Wednesday, April 29, 2015

Opinion: 3 valuable lessons from the Nasdaq bubble

Good advice it is interesting how people quickly forget the past: Morningstar is moving beyond the style box. Aivars Lode

A new record 15 years in the making ought to give investors pause 

By Cullen Roche 

It took only 15 years, but the Nasdaq Composite has finally set a new record high. I always like to say that the biggest mistakes make for the biggest lessons. So what can we learn from this grueling 15-year round trip?

1. Diversification works. The biggest lesson from the Nasdaq COMP, -0.63% bubble is diversification. Having your savings concentrated in one high-beta sector of the financial markets can expose you to substantial risk of permanent loss. While the Nasdaq took 15 years to break even, an investor who owned a 60%/40% stock/bond portfolio starting on March 1, 2000, was in the red for less than four years. More importantly, while the Nasdaq was clawing its way back to break-even, you generated an annualized return of 5.5%. Not bad for buying in at the peak.

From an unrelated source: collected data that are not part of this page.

DFT-HSE06 run on NbTl2FrS4 (I-42m, tetragonal), +0.8% [110] uniaxial strain finished: calculated VBM–CBM gap = 3.35 eV
r²SCAN+D3(BJ) run on TiMoSSe3 (P3m1) finished: calculated VBM–CBM gap = 0.00 eV
TM run on HfW2VC4 (P4/mmm), on the lattice of HfTa2VC4 finished: calculated VBM–CBM gap = 0.00 eV
DFT-HSE06 run on Ru3WTa (Cmcm, orthorhombic) finished: calculated VBM–CBM gap = 0.00 eV
ωB97X run on MgTa2O6 (C2/m) finished: calculated VBM–CBM gap = 11.46 eV; vs measured: MgTa2O6 (P42/mnm): band gap = 4.28 eV (absorption edge in optical transmission)
DFT-HSE06 run on Pt, biaxial ε_∥ = +1%, (110) plane finished: calculated VBM–CBM gap = 0.00 eV; vs measured: unstrained Pt (Fm-3m): band gap = 0 eV (a metal, no gap)
mBEEF run on Rb2PdCd2Cl8 (C2/m) finished: calculated VBM–CBM gap = 2.31 eV
DFT-HSE06 run on Ti2SiGeO8 (I-4m2, tetragonal), in the unit cell of Sn2SiGeO8 finished: calculated VBM–CBM gap = 3.83 eV
DFT-HSE06 run on NiCu5Co2 (P2/m, monoclinic) (remark: doubtful: the cell isn't fully relaxed) finished: calculated VBM–CBM gap = 0.00 eV
DFT-HSE06 run on KTe (Pbam, orthorhombic), biaxial ε_∥ = -1.6%, (001) plane finished: calculated VBM–CBM gap = 1.55 eV
HSEsol run on BeMg4Se2Te3 (Imm2, orthorhombic) finished: calculated VBM–CBM gap = 2.75 eV
DFT-HSE06 run on ordered MgS0.5Se0.5 (P-4m2, tetragonal), -1.2% [001] uniaxial strain finished: calculated VBM–CBM gap = 3.88 eV
MGGAC run on Hf3ZrTi2Au3Cu3 (Cmm2), +2.4% uniaxial strain along [001], other dimensions held finished: calculated VBM–CBM gap = 0.00 eV
DFT-HSE06 run on Ge5SiN8 (F-43m) finished: calculated VBM–CBM gap = 3.29 eV
HISS run on CdAg2SiSeTe3 (Cm, monoclinic) finished: calculated VBM–CBM gap = 1.48 eV
DFT-r2SCAN run on Ga2Li2Se3S (C2, monoclinic) finished: calculated VBM–CBM gap = 2.89 eV
optB88-vdW run on Ru2LaSi2N (I4/mmm, tetragonal), +3% strain along [110], no Poisson relaxation finished: calculated VBM–CBM gap = 0.00 eV
TASK run on GaCu2ScO4 (P-3m1, trigonal), (0001) biaxial strain, ε_∥ = +2.25%, ε_⊥ = 0 finished: calculated VBM–CBM gap = 1.77 eV
HISS run on Hg2MgTe3 (I-4m2, tetragonal), in the unit cell of CdHg2Te3 finished: calculated VBM–CBM gap = 1.11 eV
DFT-HSE06 run on monoclinic BaCO3 (P21/m) finished: calculated VBM–CBM gap = 6.30 eV
DFT-HSE06 run on Al3InAsSb3 (Cm, monoclinic), 2 GPa finished: calculated VBM–CBM gap = 1.09 eV
WC run on PbBaF6 (R-3, rhombohedral), shear strain of +6.75% between the [1-100] and [0001] directions finished: calculated VBM–CBM gap = 3.36 eV
DFT-r2SCAN run on WNb (Cmme, orthorhombic) finished: calculated VBM–CBM gap = 0.00 eV
DFT-HSE06 run on hexagonal LiIO3, (0001) biaxial strain, ε_∥ = +1.6%, ε_⊥ = 0 finished: calculated VBM–CBM gap = 5.18 eV; vs measured: unstrained LiIO3 (P63): band gap = 4.37 eV (298 K)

2. Price compression creates tail risk. I’ve described the concept of price compression as an environment in which investors essentially price in years worth of future returns into a very short time period. Imagine a linear 10-year, 8% annualized return line being compressed into a two-year period. If you have a $100 stock, then that stock will get repriced at $215 in two years. Of course, the market is forward-looking, so it is trying to stay ahead of actual operating earnings. So if the underlying entity does not actually produce the value that was priced in, then this creates a disequilibrium. That is, you’ve got investors who priced in high growth, which doesn’t actually come to fruition. And when this is realized, the price decompresses. The bigger the compression, the bigger the decompression.
When the Nasdaq bubble expanded, investors were essentially looking at the potential profitability of the Internet and they priced in years worth of profits into a very short period. Loosely speaking, we could say that they priced in 15 years worth of profits in just a few years. And this ties nicely into lesson 1: When you fail to properly diversify, you expose your savings to tail-risk events. Price compression isn’t something that should pose a huge risk to your portfolio if you’re properly allocating your savings.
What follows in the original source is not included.